* Exercise instructions *
Copy the records that follow exactly, leaving nothing out.
[Start of Attachment]
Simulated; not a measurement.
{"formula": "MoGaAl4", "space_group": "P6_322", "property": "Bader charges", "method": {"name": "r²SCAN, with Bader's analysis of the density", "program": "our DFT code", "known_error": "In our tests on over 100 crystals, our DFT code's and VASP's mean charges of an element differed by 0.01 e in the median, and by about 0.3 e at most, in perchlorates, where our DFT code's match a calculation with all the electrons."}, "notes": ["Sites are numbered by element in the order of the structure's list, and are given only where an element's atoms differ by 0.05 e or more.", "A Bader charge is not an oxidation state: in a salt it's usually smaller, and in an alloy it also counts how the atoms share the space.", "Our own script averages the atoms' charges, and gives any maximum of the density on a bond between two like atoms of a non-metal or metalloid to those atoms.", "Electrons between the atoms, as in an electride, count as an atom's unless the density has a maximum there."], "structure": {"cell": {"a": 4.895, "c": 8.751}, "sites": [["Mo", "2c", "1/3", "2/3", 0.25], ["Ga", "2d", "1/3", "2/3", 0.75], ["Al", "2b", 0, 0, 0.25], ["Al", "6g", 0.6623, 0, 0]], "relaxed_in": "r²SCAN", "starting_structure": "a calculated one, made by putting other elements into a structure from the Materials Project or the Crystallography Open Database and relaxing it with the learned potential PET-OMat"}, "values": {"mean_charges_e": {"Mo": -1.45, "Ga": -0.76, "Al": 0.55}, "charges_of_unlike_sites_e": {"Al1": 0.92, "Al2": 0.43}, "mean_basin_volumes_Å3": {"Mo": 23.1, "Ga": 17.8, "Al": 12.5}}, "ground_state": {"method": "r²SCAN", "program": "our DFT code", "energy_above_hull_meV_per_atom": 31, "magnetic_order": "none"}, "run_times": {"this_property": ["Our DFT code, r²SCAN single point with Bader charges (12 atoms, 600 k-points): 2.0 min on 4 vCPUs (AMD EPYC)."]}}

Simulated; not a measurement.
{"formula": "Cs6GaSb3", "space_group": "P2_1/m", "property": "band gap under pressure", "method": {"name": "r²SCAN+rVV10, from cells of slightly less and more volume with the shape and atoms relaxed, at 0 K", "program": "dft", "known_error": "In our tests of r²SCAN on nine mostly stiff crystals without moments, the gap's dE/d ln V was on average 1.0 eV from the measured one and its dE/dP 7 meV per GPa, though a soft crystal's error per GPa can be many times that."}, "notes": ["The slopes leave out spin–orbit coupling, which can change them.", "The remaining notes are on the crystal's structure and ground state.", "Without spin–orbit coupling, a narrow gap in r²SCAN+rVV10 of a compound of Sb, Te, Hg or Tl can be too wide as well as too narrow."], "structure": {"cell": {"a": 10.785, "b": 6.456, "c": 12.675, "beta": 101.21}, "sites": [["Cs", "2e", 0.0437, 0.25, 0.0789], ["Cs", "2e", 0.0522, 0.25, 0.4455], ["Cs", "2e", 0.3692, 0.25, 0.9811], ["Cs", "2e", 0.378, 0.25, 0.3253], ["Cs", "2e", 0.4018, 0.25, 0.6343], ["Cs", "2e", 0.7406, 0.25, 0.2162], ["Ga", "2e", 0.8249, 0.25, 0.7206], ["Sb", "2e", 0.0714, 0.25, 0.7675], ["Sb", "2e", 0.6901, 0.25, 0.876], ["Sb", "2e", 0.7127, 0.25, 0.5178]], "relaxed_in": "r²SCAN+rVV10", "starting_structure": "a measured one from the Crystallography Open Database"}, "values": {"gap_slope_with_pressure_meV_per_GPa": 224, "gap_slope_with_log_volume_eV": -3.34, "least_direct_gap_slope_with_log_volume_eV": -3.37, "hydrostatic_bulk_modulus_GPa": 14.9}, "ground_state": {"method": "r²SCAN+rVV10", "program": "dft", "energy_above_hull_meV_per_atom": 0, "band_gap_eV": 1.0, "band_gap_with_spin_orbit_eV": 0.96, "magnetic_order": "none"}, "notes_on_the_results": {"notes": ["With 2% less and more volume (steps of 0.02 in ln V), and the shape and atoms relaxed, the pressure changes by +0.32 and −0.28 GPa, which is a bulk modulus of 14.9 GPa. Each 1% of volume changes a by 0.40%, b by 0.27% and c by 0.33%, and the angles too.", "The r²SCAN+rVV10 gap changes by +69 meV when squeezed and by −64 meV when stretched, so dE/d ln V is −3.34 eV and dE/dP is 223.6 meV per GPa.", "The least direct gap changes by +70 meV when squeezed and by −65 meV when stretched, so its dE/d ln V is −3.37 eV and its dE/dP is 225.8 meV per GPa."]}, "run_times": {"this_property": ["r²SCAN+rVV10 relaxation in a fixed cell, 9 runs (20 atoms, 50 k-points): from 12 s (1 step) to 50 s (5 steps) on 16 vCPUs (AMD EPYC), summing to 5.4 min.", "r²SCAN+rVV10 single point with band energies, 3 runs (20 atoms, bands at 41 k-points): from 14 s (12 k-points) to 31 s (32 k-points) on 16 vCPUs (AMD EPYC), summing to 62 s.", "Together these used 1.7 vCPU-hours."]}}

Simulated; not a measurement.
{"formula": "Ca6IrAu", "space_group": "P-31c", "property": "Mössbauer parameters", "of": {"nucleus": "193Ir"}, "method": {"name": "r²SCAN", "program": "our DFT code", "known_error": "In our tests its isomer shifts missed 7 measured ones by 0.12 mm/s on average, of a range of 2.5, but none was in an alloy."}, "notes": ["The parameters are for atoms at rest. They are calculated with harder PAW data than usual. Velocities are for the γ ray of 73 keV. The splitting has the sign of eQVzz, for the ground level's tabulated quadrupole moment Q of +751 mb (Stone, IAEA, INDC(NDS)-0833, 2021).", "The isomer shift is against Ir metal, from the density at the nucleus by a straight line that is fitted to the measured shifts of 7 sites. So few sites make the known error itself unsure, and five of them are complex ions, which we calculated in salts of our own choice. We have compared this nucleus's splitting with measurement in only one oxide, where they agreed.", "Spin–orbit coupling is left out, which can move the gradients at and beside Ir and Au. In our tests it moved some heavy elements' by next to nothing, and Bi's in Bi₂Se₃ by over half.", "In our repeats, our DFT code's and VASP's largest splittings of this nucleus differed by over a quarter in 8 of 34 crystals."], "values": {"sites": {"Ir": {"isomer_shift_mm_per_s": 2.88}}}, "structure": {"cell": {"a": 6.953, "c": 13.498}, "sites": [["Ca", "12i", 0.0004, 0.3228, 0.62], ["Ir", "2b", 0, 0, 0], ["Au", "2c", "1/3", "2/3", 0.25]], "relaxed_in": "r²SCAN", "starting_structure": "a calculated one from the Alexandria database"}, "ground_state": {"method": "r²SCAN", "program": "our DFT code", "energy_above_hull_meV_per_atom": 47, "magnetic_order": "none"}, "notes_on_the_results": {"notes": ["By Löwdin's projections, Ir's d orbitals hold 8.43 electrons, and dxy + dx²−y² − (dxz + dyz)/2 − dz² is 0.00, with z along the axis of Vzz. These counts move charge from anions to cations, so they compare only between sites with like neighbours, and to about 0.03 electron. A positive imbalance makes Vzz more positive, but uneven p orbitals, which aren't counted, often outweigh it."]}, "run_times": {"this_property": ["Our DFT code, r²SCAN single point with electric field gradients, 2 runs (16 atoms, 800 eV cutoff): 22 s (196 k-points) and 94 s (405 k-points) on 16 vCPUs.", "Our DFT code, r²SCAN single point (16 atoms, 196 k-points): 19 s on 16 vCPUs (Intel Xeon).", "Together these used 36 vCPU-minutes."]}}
[End of Attachment]
* Exercise solution *
Simulated; not a measurement.
{"formula": "MoGaAl4", "space_group": "P6_322", "property": "Bader charges", "method": {"name": "r²SCAN, with Bader's analysis of the density", "program": "our DFT code", "known_error": "In our tests on over 100 crystals, our DFT code's and VASP's mean charges of an element differed by 0.01 e in the median, and by about 0.3 e at most, in perchlorates, where our DFT code's match a calculation with all the electrons."}, "notes": ["Sites are numbered by element in the order of the structure's list, and are given only where an element's atoms differ by 0.05 e or more.", "A Bader charge is not an oxidation state: in a salt it's usually smaller, and in an alloy it also counts how the atoms share the space.", "Our own script averages the atoms' charges, and gives any maximum of the density on a bond between two like atoms of a non-metal or metalloid to those atoms.", "Electrons between the atoms, as in an electride, count as an atom's unless the density has a maximum there."], "structure": {"cell": {"a": 4.895, "c": 8.751}, "sites": [["Mo", "2c", "1/3", "2/3", 0.25], ["Ga", "2d", "1/3", "2/3", 0.75], ["Al", "2b", 0, 0, 0.25], ["Al", "6g", 0.6623, 0, 0]], "relaxed_in": "r²SCAN", "starting_structure": "a calculated one, made by putting other elements into a structure from the Materials Project or the Crystallography Open Database and relaxing it with the learned potential PET-OMat"}, "values": {"mean_charges_e": {"Mo": -1.45, "Ga": -0.76, "Al": 0.55}, "charges_of_unlike_sites_e": {"Al1": 0.92, "Al2": 0.43}, "mean_basin_volumes_Å3": {"Mo": 23.1, "Ga": 17.8, "Al": 12.5}}, "ground_state": {"method": "r²SCAN", "program": "our DFT code", "energy_above_hull_meV_per_atom": 31, "magnetic_order": "none"}, "run_times": {"this_property": ["Our DFT code, r²SCAN single point with Bader charges (12 atoms, 600 k-points): 2.0 min on 4 vCPUs (AMD EPYC)."]}}

Simulated; not a measurement.
{"formula": "Cs6GaSb3", "space_group": "P2_1/m", "property": "band gap under pressure", "method": {"name": "r²SCAN+rVV10, from cells of slightly less and more volume with the shape and atoms relaxed, at 0 K", "program": "dft", "known_error": "In our tests of r²SCAN on nine mostly stiff crystals without moments, the gap's dE/d ln V was on average 1.0 eV from the measured one and its dE/dP 7 meV per GPa, though a soft crystal's error per GPa can be many times that."}, "notes": ["The slopes leave out spin–orbit coupling, which can change them.", "The remaining notes are on the crystal's structure and ground state.", "Without spin–orbit coupling, a narrow gap in r²SCAN+rVV10 of a compound of Sb, Te, Hg or Tl can be too wide as well as too narrow."], "structure": {"cell": {"a": 10.785, "b": 6.456, "c": 12.675, "beta": 101.21}, "sites": [["Cs", "2e", 0.0437, 0.25, 0.0789], ["Cs", "2e", 0.0522, 0.25, 0.4455], ["Cs", "2e", 0.3692, 0.25, 0.9811], ["Cs", "2e", 0.378, 0.25, 0.3253], ["Cs", "2e", 0.4018, 0.25, 0.6343], ["Cs", "2e", 0.7406, 0.25, 0.2162], ["Ga", "2e", 0.8249, 0.25, 0.7206], ["Sb", "2e", 0.0714, 0.25, 0.7675], ["Sb", "2e", 0.6901, 0.25, 0.876], ["Sb", "2e", 0.7127, 0.25, 0.5178]], "relaxed_in": "r²SCAN+rVV10", "starting_structure": "a measured one from the Crystallography Open Database"}, "values": {"gap_slope_with_pressure_meV_per_GPa": 224, "gap_slope_with_log_volume_eV": -3.34, "least_direct_gap_slope_with_log_volume_eV": -3.37, "hydrostatic_bulk_modulus_GPa": 14.9}, "ground_state": {"method": "r²SCAN+rVV10", "program": "dft", "energy_above_hull_meV_per_atom": 0, "band_gap_eV": 1.0, "band_gap_with_spin_orbit_eV": 0.96, "magnetic_order": "none"}, "notes_on_the_results": {"notes": ["With 2% less and more volume (steps of 0.02 in ln V), and the shape and atoms relaxed, the pressure changes by +0.32 and −0.28 GPa, which is a bulk modulus of 14.9 GPa. Each 1% of volume changes a by 0.40%, b by 0.27% and c by 0.33%, and the angles too.", "The r²SCAN+rVV10 gap changes by +69 meV when squeezed and by −64 meV when stretched, so dE/d ln V is −3.34 eV and dE/dP is 223.6 meV per GPa.", "The least direct gap changes by +70 meV when squeezed and by −65 meV when stretched, so its dE/d ln V is −3.37 eV and its dE/dP is 225.8 meV per GPa."]}, "run_times": {"this_property": ["r²SCAN+rVV10 relaxation in a fixed cell, 9 runs (20 atoms, 50 k-points): from 12 s (1 step) to 50 s (5 steps) on 16 vCPUs (AMD EPYC), summing to 5.4 min.", "r²SCAN+rVV10 single point with band energies, 3 runs (20 atoms, bands at 41 k-points): from 14 s (12 k-points) to 31 s (32 k-points) on 16 vCPUs (AMD EPYC), summing to 62 s.", "Together these used 1.7 vCPU-hours."]}}

Simulated; not a measurement.
{"formula": "Ca6IrAu", "space_group": "P-31c", "property": "Mössbauer parameters", "of": {"nucleus": "193Ir"}, "method": {"name": "r²SCAN", "program": "our DFT code", "known_error": "In our tests its isomer shifts missed 7 measured ones by 0.12 mm/s on average, of a range of 2.5, but none was in an alloy."}, "notes": ["The parameters are for atoms at rest. They are calculated with harder PAW data than usual. Velocities are for the γ ray of 73 keV. The splitting has the sign of eQVzz, for the ground level's tabulated quadrupole moment Q of +751 mb (Stone, IAEA, INDC(NDS)-0833, 2021).", "The isomer shift is against Ir metal, from the density at the nucleus by a straight line that is fitted to the measured shifts of 7 sites. So few sites make the known error itself unsure, and five of them are complex ions, which we calculated in salts of our own choice. We have compared this nucleus's splitting with measurement in only one oxide, where they agreed.", "Spin–orbit coupling is left out, which can move the gradients at and beside Ir and Au. In our tests it moved some heavy elements' by next to nothing, and Bi's in Bi₂Se₃ by over half.", "In our repeats, our DFT code's and VASP's largest splittings of this nucleus differed by over a quarter in 8 of 34 crystals."], "values": {"sites": {"Ir": {"isomer_shift_mm_per_s": 2.88}}}, "structure": {"cell": {"a": 6.953, "c": 13.498}, "sites": [["Ca", "12i", 0.0004, 0.3228, 0.62], ["Ir", "2b", 0, 0, 0], ["Au", "2c", "1/3", "2/3", 0.25]], "relaxed_in": "r²SCAN", "starting_structure": "a calculated one from the Alexandria database"}, "ground_state": {"method": "r²SCAN", "program": "our DFT code", "energy_above_hull_meV_per_atom": 47, "magnetic_order": "none"}, "notes_on_the_results": {"notes": ["By Löwdin's projections, Ir's d orbitals hold 8.43 electrons, and dxy + dx²−y² − (dxz + dyz)/2 − dz² is 0.00, with z along the axis of Vzz. These counts move charge from anions to cations, so they compare only between sites with like neighbours, and to about 0.03 electron. A positive imbalance makes Vzz more positive, but uneven p orbitals, which aren't counted, often outweigh it."]}, "run_times": {"this_property": ["Our DFT code, r²SCAN single point with electric field gradients, 2 runs (16 atoms, 800 eV cutoff): 22 s (196 k-points) and 94 s (405 k-points) on 16 vCPUs.", "Our DFT code, r²SCAN single point (16 atoms, 196 k-points): 19 s on 16 vCPUs (Intel Xeon).", "Together these used 36 vCPU-minutes."]}}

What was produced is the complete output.